§ TASK:
Set down all the lines below, each one exactly as shown.

§ SUPPLIED MATERIAL:
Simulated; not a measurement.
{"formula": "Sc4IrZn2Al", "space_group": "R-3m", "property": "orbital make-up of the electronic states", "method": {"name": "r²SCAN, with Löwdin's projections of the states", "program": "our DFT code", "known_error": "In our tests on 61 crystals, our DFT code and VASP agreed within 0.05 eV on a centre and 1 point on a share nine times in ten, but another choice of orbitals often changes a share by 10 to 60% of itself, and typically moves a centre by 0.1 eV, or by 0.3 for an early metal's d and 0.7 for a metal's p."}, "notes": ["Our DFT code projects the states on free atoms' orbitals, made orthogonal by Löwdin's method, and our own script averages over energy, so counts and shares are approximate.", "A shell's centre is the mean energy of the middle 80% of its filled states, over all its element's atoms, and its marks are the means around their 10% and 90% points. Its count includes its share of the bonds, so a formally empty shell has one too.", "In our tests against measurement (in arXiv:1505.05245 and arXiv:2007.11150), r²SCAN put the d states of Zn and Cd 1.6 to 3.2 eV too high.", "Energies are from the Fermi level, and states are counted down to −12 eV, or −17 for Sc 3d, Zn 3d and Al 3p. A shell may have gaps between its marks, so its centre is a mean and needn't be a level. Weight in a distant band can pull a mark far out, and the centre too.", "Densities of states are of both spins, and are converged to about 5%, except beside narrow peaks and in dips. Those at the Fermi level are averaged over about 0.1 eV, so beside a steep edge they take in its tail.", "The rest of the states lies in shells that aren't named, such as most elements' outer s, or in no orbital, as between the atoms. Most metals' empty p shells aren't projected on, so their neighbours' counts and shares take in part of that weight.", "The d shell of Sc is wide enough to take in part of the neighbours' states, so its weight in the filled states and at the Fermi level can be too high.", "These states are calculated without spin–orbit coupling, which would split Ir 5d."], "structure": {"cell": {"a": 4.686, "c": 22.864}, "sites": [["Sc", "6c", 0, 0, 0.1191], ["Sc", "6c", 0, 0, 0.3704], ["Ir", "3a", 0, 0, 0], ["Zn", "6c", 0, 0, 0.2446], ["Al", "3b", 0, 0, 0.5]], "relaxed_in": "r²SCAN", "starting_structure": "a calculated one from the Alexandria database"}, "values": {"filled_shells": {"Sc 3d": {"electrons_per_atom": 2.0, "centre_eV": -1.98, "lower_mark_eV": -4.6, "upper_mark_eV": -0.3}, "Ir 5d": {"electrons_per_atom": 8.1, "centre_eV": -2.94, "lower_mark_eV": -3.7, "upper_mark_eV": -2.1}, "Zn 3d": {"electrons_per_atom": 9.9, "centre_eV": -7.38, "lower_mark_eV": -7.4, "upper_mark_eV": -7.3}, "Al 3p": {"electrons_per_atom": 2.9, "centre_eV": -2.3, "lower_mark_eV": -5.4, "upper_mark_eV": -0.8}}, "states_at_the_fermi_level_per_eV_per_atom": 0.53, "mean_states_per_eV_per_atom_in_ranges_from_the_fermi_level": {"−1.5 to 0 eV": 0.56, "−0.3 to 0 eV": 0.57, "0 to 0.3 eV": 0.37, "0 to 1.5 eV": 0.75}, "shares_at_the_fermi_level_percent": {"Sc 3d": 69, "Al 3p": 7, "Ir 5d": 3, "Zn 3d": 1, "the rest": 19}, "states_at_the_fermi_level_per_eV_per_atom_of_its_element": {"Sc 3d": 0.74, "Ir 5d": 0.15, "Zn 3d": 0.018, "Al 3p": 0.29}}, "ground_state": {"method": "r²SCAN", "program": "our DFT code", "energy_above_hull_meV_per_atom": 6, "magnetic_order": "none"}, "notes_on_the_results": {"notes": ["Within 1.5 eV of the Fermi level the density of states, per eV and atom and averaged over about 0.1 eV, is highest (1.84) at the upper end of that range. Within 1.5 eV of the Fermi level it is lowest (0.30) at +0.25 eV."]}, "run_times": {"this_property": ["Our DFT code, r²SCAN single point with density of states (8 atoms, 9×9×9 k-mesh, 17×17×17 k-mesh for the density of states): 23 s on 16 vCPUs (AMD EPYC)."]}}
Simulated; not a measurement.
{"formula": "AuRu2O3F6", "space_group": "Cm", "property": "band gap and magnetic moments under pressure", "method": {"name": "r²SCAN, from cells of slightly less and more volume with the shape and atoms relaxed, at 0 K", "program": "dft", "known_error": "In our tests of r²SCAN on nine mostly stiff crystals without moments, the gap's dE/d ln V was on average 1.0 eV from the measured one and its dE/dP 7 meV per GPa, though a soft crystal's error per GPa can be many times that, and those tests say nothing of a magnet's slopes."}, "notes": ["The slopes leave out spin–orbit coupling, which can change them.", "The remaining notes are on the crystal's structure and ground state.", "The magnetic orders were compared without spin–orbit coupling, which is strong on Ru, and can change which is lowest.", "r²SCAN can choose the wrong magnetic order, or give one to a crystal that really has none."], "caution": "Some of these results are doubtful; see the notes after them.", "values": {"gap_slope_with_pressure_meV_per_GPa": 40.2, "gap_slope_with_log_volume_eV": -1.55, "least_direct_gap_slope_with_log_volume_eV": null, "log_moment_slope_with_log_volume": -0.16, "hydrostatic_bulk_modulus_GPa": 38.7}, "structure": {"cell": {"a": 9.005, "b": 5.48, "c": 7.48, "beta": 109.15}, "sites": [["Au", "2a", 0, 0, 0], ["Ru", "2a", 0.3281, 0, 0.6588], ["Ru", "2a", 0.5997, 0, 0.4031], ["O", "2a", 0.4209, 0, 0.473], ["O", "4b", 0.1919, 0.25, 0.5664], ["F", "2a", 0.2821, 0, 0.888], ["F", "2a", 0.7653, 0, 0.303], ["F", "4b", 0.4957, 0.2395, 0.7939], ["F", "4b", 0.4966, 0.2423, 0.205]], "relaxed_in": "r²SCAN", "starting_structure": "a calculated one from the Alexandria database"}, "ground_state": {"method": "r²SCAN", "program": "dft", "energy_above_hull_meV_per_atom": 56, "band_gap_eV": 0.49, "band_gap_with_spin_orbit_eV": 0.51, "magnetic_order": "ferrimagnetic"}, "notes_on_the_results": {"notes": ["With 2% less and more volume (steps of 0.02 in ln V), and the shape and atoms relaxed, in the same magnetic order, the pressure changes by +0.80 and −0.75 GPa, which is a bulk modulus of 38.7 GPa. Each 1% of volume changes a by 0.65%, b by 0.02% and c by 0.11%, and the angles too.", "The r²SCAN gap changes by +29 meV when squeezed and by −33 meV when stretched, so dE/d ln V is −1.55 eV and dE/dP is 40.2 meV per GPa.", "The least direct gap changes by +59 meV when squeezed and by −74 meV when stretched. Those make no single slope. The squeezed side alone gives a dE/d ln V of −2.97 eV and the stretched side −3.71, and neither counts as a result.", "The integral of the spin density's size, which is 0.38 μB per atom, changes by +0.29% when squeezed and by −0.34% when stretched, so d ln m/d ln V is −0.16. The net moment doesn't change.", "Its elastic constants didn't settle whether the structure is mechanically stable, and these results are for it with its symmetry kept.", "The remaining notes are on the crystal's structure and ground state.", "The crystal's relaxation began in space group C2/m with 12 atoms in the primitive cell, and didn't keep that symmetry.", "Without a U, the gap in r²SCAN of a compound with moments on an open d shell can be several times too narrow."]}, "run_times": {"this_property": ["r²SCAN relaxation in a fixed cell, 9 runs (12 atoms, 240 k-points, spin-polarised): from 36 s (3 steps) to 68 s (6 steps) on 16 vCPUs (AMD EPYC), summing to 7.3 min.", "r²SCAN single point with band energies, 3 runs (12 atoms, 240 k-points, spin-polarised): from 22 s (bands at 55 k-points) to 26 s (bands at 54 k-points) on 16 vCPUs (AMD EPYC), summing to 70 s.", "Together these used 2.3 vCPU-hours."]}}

§ RESPONSE:
Simulated; not a measurement.
{"formula": "Sc4IrZn2Al", "space_group": "R-3m", "property": "orbital make-up of the electronic states", "method": {"name": "r²SCAN, with Löwdin's projections of the states", "program": "our DFT code", "known_error": "In our tests on 61 crystals, our DFT code and VASP agreed within 0.05 eV on a centre and 1 point on a share nine times in ten, but another choice of orbitals often changes a share by 10 to 60% of itself, and typically moves a centre by 0.1 eV, or by 0.3 for an early metal's d and 0.7 for a metal's p."}, "notes": ["Our DFT code projects the states on free atoms' orbitals, made orthogonal by Löwdin's method, and our own script averages over energy, so counts and shares are approximate.", "A shell's centre is the mean energy of the middle 80% of its filled states, over all its element's atoms, and its marks are the means around their 10% and 90% points. Its count includes its share of the bonds, so a formally empty shell has one too.", "In our tests against measurement (in arXiv:1505.05245 and arXiv:2007.11150), r²SCAN put the d states of Zn and Cd 1.6 to 3.2 eV too high.", "Energies are from the Fermi level, and states are counted down to −12 eV, or −17 for Sc 3d, Zn 3d and Al 3p. A shell may have gaps between its marks, so its centre is a mean and needn't be a level. Weight in a distant band can pull a mark far out, and the centre too.", "Densities of states are of both spins, and are converged to about 5%, except beside narrow peaks and in dips. Those at the Fermi level are averaged over about 0.1 eV, so beside a steep edge they take in its tail.", "The rest of the states lies in shells that aren't named, such as most elements' outer s, or in no orbital, as between the atoms. Most metals' empty p shells aren't projected on, so their neighbours' counts and shares take in part of that weight.", "The d shell of Sc is wide enough to take in part of the neighbours' states, so its weight in the filled states and at the Fermi level can be too high.", "These states are calculated without spin–orbit coupling, which would split Ir 5d."], "structure": {"cell": {"a": 4.686, "c": 22.864}, "sites": [["Sc", "6c", 0, 0, 0.1191], ["Sc", "6c", 0, 0, 0.3704], ["Ir", "3a", 0, 0, 0], ["Zn", "6c", 0, 0, 0.2446], ["Al", "3b", 0, 0, 0.5]], "relaxed_in": "r²SCAN", "starting_structure": "a calculated one from the Alexandria database"}, "values": {"filled_shells": {"Sc 3d": {"electrons_per_atom": 2.0, "centre_eV": -1.98, "lower_mark_eV": -4.6, "upper_mark_eV": -0.3}, "Ir 5d": {"electrons_per_atom": 8.1, "centre_eV": -2.94, "lower_mark_eV": -3.7, "upper_mark_eV": -2.1}, "Zn 3d": {"electrons_per_atom": 9.9, "centre_eV": -7.38, "lower_mark_eV": -7.4, "upper_mark_eV": -7.3}, "Al 3p": {"electrons_per_atom": 2.9, "centre_eV": -2.3, "lower_mark_eV": -5.4, "upper_mark_eV": -0.8}}, "states_at_the_fermi_level_per_eV_per_atom": 0.53, "mean_states_per_eV_per_atom_in_ranges_from_the_fermi_level": {"−1.5 to 0 eV": 0.56, "−0.3 to 0 eV": 0.57, "0 to 0.3 eV": 0.37, "0 to 1.5 eV": 0.75}, "shares_at_the_fermi_level_percent": {"Sc 3d": 69, "Al 3p": 7, "Ir 5d": 3, "Zn 3d": 1, "the rest": 19}, "states_at_the_fermi_level_per_eV_per_atom_of_its_element": {"Sc 3d": 0.74, "Ir 5d": 0.15, "Zn 3d": 0.018, "Al 3p": 0.29}}, "ground_state": {"method": "r²SCAN", "program": "our DFT code", "energy_above_hull_meV_per_atom": 6, "magnetic_order": "none"}, "notes_on_the_results": {"notes": ["Within 1.5 eV of the Fermi level the density of states, per eV and atom and averaged over about 0.1 eV, is highest (1.84) at the upper end of that range. Within 1.5 eV of the Fermi level it is lowest (0.30) at +0.25 eV."]}, "run_times": {"this_property": ["Our DFT code, r²SCAN single point with density of states (8 atoms, 9×9×9 k-mesh, 17×17×17 k-mesh for the density of states): 23 s on 16 vCPUs (AMD EPYC)."]}}
Simulated; not a measurement.
{"formula": "AuRu2O3F6", "space_group": "Cm", "property": "band gap and magnetic moments under pressure", "method": {"name": "r²SCAN, from cells of slightly less and more volume with the shape and atoms relaxed, at 0 K", "program": "dft", "known_error": "In our tests of r²SCAN on nine mostly stiff crystals without moments, the gap's dE/d ln V was on average 1.0 eV from the measured one and its dE/dP 7 meV per GPa, though a soft crystal's error per GPa can be many times that, and those tests say nothing of a magnet's slopes."}, "notes": ["The slopes leave out spin–orbit coupling, which can change them.", "The remaining notes are on the crystal's structure and ground state.", "The magnetic orders were compared without spin–orbit coupling, which is strong on Ru, and can change which is lowest.", "r²SCAN can choose the wrong magnetic order, or give one to a crystal that really has none."], "caution": "Some of these results are doubtful; see the notes after them.", "values": {"gap_slope_with_pressure_meV_per_GPa": 40.2, "gap_slope_with_log_volume_eV": -1.55, "least_direct_gap_slope_with_log_volume_eV": null, "log_moment_slope_with_log_volume": -0.16, "hydrostatic_bulk_modulus_GPa": 38.7}, "structure": {"cell": {"a": 9.005, "b": 5.48, "c": 7.48, "beta": 109.15}, "sites": [["Au", "2a", 0, 0, 0], ["Ru", "2a", 0.3281, 0, 0.6588], ["Ru", "2a", 0.5997, 0, 0.4031], ["O", "2a", 0.4209, 0, 0.473], ["O", "4b", 0.1919, 0.25, 0.5664], ["F", "2a", 0.2821, 0, 0.888], ["F", "2a", 0.7653, 0, 0.303], ["F", "4b", 0.4957, 0.2395, 0.7939], ["F", "4b", 0.4966, 0.2423, 0.205]], "relaxed_in": "r²SCAN", "starting_structure": "a calculated one from the Alexandria database"}, "ground_state": {"method": "r²SCAN", "program": "dft", "energy_above_hull_meV_per_atom": 56, "band_gap_eV": 0.49, "band_gap_with_spin_orbit_eV": 0.51, "magnetic_order": "ferrimagnetic"}, "notes_on_the_results": {"notes": ["With 2% less and more volume (steps of 0.02 in ln V), and the shape and atoms relaxed, in the same magnetic order, the pressure changes by +0.80 and −0.75 GPa, which is a bulk modulus of 38.7 GPa. Each 1% of volume changes a by 0.65%, b by 0.02% and c by 0.11%, and the angles too.", "The r²SCAN gap changes by +29 meV when squeezed and by −33 meV when stretched, so dE/d ln V is −1.55 eV and dE/dP is 40.2 meV per GPa.", "The least direct gap changes by +59 meV when squeezed and by −74 meV when stretched. Those make no single slope. The squeezed side alone gives a dE/d ln V of −2.97 eV and the stretched side −3.71, and neither counts as a result.", "The integral of the spin density's size, which is 0.38 μB per atom, changes by +0.29% when squeezed and by −0.34% when stretched, so d ln m/d ln V is −0.16. The net moment doesn't change.", "Its elastic constants didn't settle whether the structure is mechanically stable, and these results are for it with its symmetry kept.", "The remaining notes are on the crystal's structure and ground state.", "The crystal's relaxation began in space group C2/m with 12 atoms in the primitive cell, and didn't keep that symmetry.", "Without a U, the gap in r²SCAN of a compound with moments on an open d shell can be several times too narrow."]}, "run_times": {"this_property": ["r²SCAN relaxation in a fixed cell, 9 runs (12 atoms, 240 k-points, spin-polarised): from 36 s (3 steps) to 68 s (6 steps) on 16 vCPUs (AMD EPYC), summing to 7.3 min.", "r²SCAN single point with band energies, 3 runs (12 atoms, 240 k-points, spin-polarised): from 22 s (bands at 55 k-points) to 26 s (bands at 54 k-points) on 16 vCPUs (AMD EPYC), summing to 70 s.", "Together these used 2.3 vCPU-hours."]}}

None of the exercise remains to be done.